First, read the json file sepreatedly
In [387]:
#read json files
with open('pageviews_desktop_201507-201709.json','r') as f:
data_1 = json.load(f)
with open('pageviews_mobile-app_201507-201709.json','r') as f:
data_2 = json.load(f)
with open('pageviews_mobile-web_201507-201709.json','r') as f:
data_3= json.load(f)
with open('pagecounts_desktop-site_200801-201607.json','r') as f:
data_4 = json.load(f)
with open('pagecounts_mobile-site_200801-201607.json','r') as f:
data_5 = json.load(f)
In [388]:
#load json in datapfram
df_1 = pd.DataFrame(data_1['items'])
df_2 = pd.DataFrame(data_2['items'])
df_3 = pd.DataFrame(data_3['items'])
df_4 = pd.DataFrame(data_4['items'])
df_5 = pd.DataFrame(data_5['items'])
In [390]:
#combine web and app views and create pageview_mobile_views df
pageview_mobile_views = pd.concat([df_2['timestamp'],df_2['views']+df_3['views']], axis=1, join='inner')

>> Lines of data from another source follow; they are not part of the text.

Relaxed structures: SnGe2N4

In SnGe2N4, every Ge atom was replaced by Zr or Hf. Each began in the structure of SnGe2N4, and the atoms and the lattice relaxed within its symmetry.

SnHf2N4 (Imma), held on the lattice of SnGe2N4, relaxed in PBE (Quantum ESPRESSO):
{"group": "Imma", "cell": {"a": 6.071, "b": 6.116, "c": 8.591}, "sites": [["Hf", "4d", 0.25, 0.25, 0.75], ["Hf", "4e", 0, 0.25, 0.1269], ["N", "8h", 0, 0.0156, 0.7457], ["N", "8i", 0.2328, 0.25, 0.5052], ["Sn", "4b", 0, 0, 0.5]]}

Relaxed surfaces of Ca5Sc2O8 (C2/m)

Miller indices refer to the conventional cell with roughly a = 11.6 Å, b = 6.7 Å, c = 5.8 Å, beta = 110.5°. A slab's termination, or an adsorbate's site, needn't be the most stable one. Unless it was free, the lattice is the bulk crystal's, which may come from another functional.

A (221) slab (25 Ca, 40 O and 10 Sc atoms), relaxed in r2SCAN:
75
Lattice="6.6423 0 0 0.0939 13.2409 0 0 0 24.8631" pbc="T T F"
O 1.686 11.641 7.613
Ca 6.487 3.533 7.69
O 4.584 4.817 7.74
Ca 3.166 6.759 7.659
Ca 6.525 9.957 7.698
Ca 3.165 0.102 7.772
O 1.578 1.816 7.771
O 1.786 8.686 7.801
O 4.842 11.656 7.804
Ca 6.572 0.04 7.87
Sc 3.167 3.412 7.921
O 1.729 4.826 7.878
O 4.807 1.818 7.956
O 4.625 8.617 7.963
Sc 3.143 10.133 8.021
O 3.253 3.359 9.925
O 3.209 6.805 10.047
Sc 4.857 8.389 10.028
O 6.296 9.839 10.043
O 3.361 0.376 10.089
Ca 1.509 1.777 10.142
Sc 4.812 1.807 10.13
O 6.411 3.416 10.086
Ca 1.494 5.131 10.127
Ca 4.821 5.135 10.069
Ca 1.464 8.433 10.051
O 3.33 9.932 10.066
Ca 4.91 11.728 10.104
O 6.307 0.313 10.174
O 6.415 6.833 10.35
O 4.856 8.384 12.192
O 4.95 1.639 12.315
Sc 6.464 0.138 12.405
Ca 3.073 0.192 12.392
O 1.235 1.599 12.424
Ca 6.427 3.487 12.432
O 4.976 5.374 12.439
O 1.412 8.414 12.44
Ca 3.152 10.107 12.432
Ca 6.474 10.107 12.432
O 4.893 11.8 12.423
O 1.261 5.334 12.548
Ca 3.138 6.781 12.471
Sc 6.389 6.835 12.458
O 1.449 11.83 12.671
O 6.438 0.14 14.513
Ca 4.718 1.842 14.736
Sc 1.399 5.166 14.733
Ca 4.702 5.196 14.721
O 6.546 6.66 14.689
O 3.002 0.169 14.816
Ca 1.39 1.839 14.794
O 6.442 3.558 14.777
O 2.85 6.597 14.775
Ca 1.394 8.486 14.759
O 2.975 10.282 14.797
O 6.652 10.375 14.82
Sc 1.448 11.825 14.835
Ca 4.841 11.781 14.812
O 2.958 3.614 14.938
Sc 3.162 10.081 16.842
Sc 3.044 3.561 16.942
O 1.404 5.155 16.907
O 1.68 11.597 16.9
O 4.482 2.147 16.985
Ca 6.282 6.934 16.993
O 1.627 2.156 17.123
O 4.633 5.157 17.092
Ca 3.046 6.871 17.091
O 1.463 8.559 17.059
O 4.519 11.529 17.062
Ca 3.045 0.215 17.204
Ca 6.367 3.44 17.173
O 4.619 8.573 17.25
Ca 6.422 10.257 17.165

A (20-1) slab (15 Ca, 24 O and 6 Sc atoms), relaxed in r2SCAN with the first 15 atoms held:
45
Lattice="6.5383 0 0 -3.2692 6.6768 0 0 0 27.1052" pbc="T T F"
Ca 3.269 0 12.222
O 1.75 1.909 12.217
O 4.788 1.909 12.217
Sc 0 3.287 12.216
Sc 3.269 3.39 12.228
O -1.519 4.768 12.226
O 1.519 4.768 12.226
O 3.269 3.369 14.26
O 0 3.332 14.517
O 3.269 0.028 14.633
Ca 1.635 1.68 14.575
Ca 4.904 1.68 14.575
Ca -1.683 5.018 14.575
Ca 1.683 5.018 14.575
O 3.269 6.668 14.89
Ca 3.269 3.308 7.401
Sc 0 0.063 7.608
O 1.807 1.368 7.56
O 4.731 1.368 7.56
O -1.765 5.284 7.556
O 1.765 5.284 7.556
Sc 0 6.58 7.659
O 0 0.037 9.591
O 0 6.632 9.784
Ca 1.595 1.685 9.859
Ca 4.944 1.685 9.859
O 3.269 3.344 9.908
Ca -1.651 4.981 9.861
Ca 1.651 4.981 9.861
O 0 3.314 10.188
O 1.549 1.446 16.939
O 4.989 1.446 16.939
Ca 0 3.363 16.896
O -1.512 5.269 16.934
O 1.512 5.269 16.934
Sc 3.269 6.648 16.943
Sc 3.269 0.071 16.956
O 0 0.003 19.099
O 3.269 0.038 19.055
Ca 1.668 1.736 19.235
Ca 4.87 1.736 19.235
O 0 3.358 19.173
Ca -1.672 4.98 19.233
Ca 1.672 4.98 19.233
O 3.269 3.358 19.596

Relaxed crystal structures

MgGeO3 (Cmcm), relaxed in r2SCAN+rVV10:
{"group": "Cmcm", "cell": {"a": 2.805, "b": 9.309, "c": 6.916}, "sites": [["Mg", "4c", 0, 0.2593, 0.25], ["Ge", "4a", 0, 0, 0], ["O", "4c", 0, 0.9162, 0.25], ["O", "8f", 0, 0.3683, 0.5605]]}

LiNbO3 (R-3c), relaxed in r2SCAN+rVV10:
{"group": "R-3c", "cell": {"a": 5.175, "c": 13.649}, "sites": [["Li", "6a", 0, 0, 0.25], ["Nb", "6b", 0, 0, 0], ["O", "18e", 0.3771, 0, 0.25]]}

SrHfO3 (Pnma), no spin, relaxed in r2SCAN+rVV10:
{"group": "Pnma", "cell": {"a": 5.779, "b": 8.14, "c": 5.755}, "sites": [["Sr", "4c", 0.0265, 0.25, 0.4944], ["Hf", "4a", 0, 0, 0], ["O", "4c", 0.4847, 0.25, 0.5705], ["O", "8d", 0.2172, 0.537, 0.7171]]}

SrSnO3 (Pnma), relaxed in PBEsol:
{"group": "Pnma", "cell": {"a": 5.738, "b": 8.077, "c": 5.707}, "sites": [["Sr", "4c", 0.0333, 0.25, 0.4926], ["Sn", "4a", 0, 0, 0], ["O", "4c", 0.4817, 0.25, 0.5745], ["O", "8d", 0.2139, 0.5394, 0.7132]]}

KTaO3 (Pm-3m), no spin, relaxed in r2SCAN+rVV10:
{"group": "Pm-3m", "cell": {"a": 3.982}, "sites": [["K", "1a", 0, 0, 0], ["Ta", "1b", 0.5, 0.5, 0.5], ["O", "3c", 0, 0.5, 0.5]]}

YAlO3 (P63cm), no spin, relaxed in r2SCAN+rVV10:
{"group": "P6_3cm", "cell": {"a": 5.913, "c": 11.482}, "sites": [["Y", "2a", 0, 0, 0], ["Y", "4b", "1/3", "2/3", 0.0419], ["Al", "6c", 0.3346, 0, 0.2753], ["O", "2a", 0, 0, 0.2941], ["O", "4b", "1/3", "2/3", 0.2611], ["O", "6c", 0.3065, 0, 0.1183], ["O", "6c", 0.3594, 0, 0.432]]}

Relaxed structures: La

The outermost plane of La on both faces of a (0001) film of La was replaced by Y, Sm or Gd. The film has 3 atoms in its cell. They relaxed, at the in-plane lattice that an earlier step gave it.

A (0001) film of La, about 9 Å thick, relaxed in PBE (VASP):
3
Lattice="3.7706 0 0 -1.8853 3.2654 0 0 0 19.061" pbc="T T F"
La 1.885 1.088 6.607
La 0 0 9.531
La 0 2.177 12.454

A (0001) film of La, about 9 Å thick, with Y for the outermost La, relaxed in PBE (VASP):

pageview_mobile_views.columns = ["Date", "pageview_mobile_views"]
pageview_mobile_views[:5]
Out[390]:
In [391]:
# create pageview_mobile_views df
pageview_desktop_views = pd.concat([df_1['timestamp'],df_1['views']], axis=1, join='inner')
pageview_desktop_views.columns = ["Date","pageview_desktop_views"]
pageview_desktop_views[:5]
Out[391]:
In [392]:
#combine to total view and create df
pageview_all_views = pd.concat([df_1['timestamp'],pageview_mobile_views['pageview_mobile_views']+pageview_desktop_views['pageview_desktop_views']], axis=1, join='inner')
pageview_all_views.columns = ["Date", "pageview_all_views"]
pageview_all_views[:5]
Out[392]:
In [393]:
#create df for pagecount_desktop
pagecount_desktop_views = pd.concat([df_4['timestamp'],df_4['count']], axis=1, join='inner')
pagecount_desktop_views.columns = ["Date","pagecount_desktop_views"]
pagecount_desktop_views[:5]
Out[393]:
In [394]:
#Create df for pagecount_mobile_views
pagecount_mobile_views = pd.concat([df_5['timestamp'],df_5['count']], axis=1, join='inner')
pagecount_mobile_views.columns = ["Date","pagecount_mobile_views"]
pagecount_mobile_views[:5]
Out[394]:
In [395]:
#left join desktop df and mobile df
df_merge=df_4.merge(df_5, how='left', on='timestamp')
df_merge['count_y'].fillna(0,inplace=True)
#adding views togather and create df for pagecount_all_views
pagecount_all_views = pd.concat([df_merge['timestamp'],df_merge['count_x']+df_merge['count_y']], axis=1, join='inner')
pagecount_all_views.columns = ['Date','pagecount_all_views']
pagecount_all_views[:5]
Out[395]:
In [396]:
#split date to year and month as requirment
result = pagecount_all_views.merge(pagecount_desktop_views,how='left', on='Date').merge(pagecount_mobile_views,how='left', on='Date').merge(pageview_all_views,how='outer', on='Date').merge(pageview_desktop_views,how='left', on='Date').merge(pageview_mobile_views,how='left', on='Date')
result.fillna(0,inplace=True)
year = result['Date'].str[0:4]
month = result['Date'].str[4:6]
result.insert(loc=0,column='year',value=year)
result.insert(loc=1,column='month',value=month)
del result['Date']
In [397]:
#convert views to integer
result.pagecount_all_views = result.pagecount_all_views.astype(int)
result.pagecount_desktop_views= result.pagecount_desktop_views.astype(int)
result.pagecount_mobile_views = result.pagecount_mobile_views.astype(int)
result.pageview_all_views = result.pageview_all_views.astype(int)
result.pageview_mobile_views = result.pageview_mobile_views.astype(int)
result.pageview_desktop_views = result.pageview_desktop_views.astype(int)
result[:5]
Out[397]:
In [398]:
#save it as csv file
result.to_csv('en-wikipedia_traffic_200801-201709.csv', sep=',')
In order to analyze pageviews on English Wikipedia, I made a graph to show the desktop, mobile and total views.
In [399]:
result = result.replace(0,np.nan)
fig, ax = plt.subplots()
date = pd.to_datetime(result.year + result.month, format = '%Y%m')
ax.plot(date, result['pagecount_mobile_views'], color = 'blue', linestyle = '--', alpha=0.7)
ax.plot(date, result['pagecount_desktop_views'], color = 'red', linestyle = '--', alpha=0.7)
ax.plot(date, result['pagecount_all_views'], color = 'green', linestyle = '--', alpha=0.7)
ax.plot(date, result['pageview_all_views'], color = 'green', alpha=0.7)
ax.plot(date, result['pageview_mobile_views'], color = 'blue', alpha=0.7)
ax.plot(date, result['pageview_desktop_views'], color = 'red', alpha=0.7)
fig.set_size_inches(13, 8)
plt.legend(bbox_to_anchor=(1.05, 1), loc=2, prop={'size': 20}, borderaxespad=0.)
fig.suptitle('Views on English Wikipedia', fontsize=30)
ax.set_xlabel('Year')
ax.set_ylabel('Views')
plt.show()
Conclusion: from the visualization above, we could say that desktop views are hihger than mobile views forom the comparsion. Also, there are two peak points for all views, the first occured on oct 2010, and the second occured on oct 2013.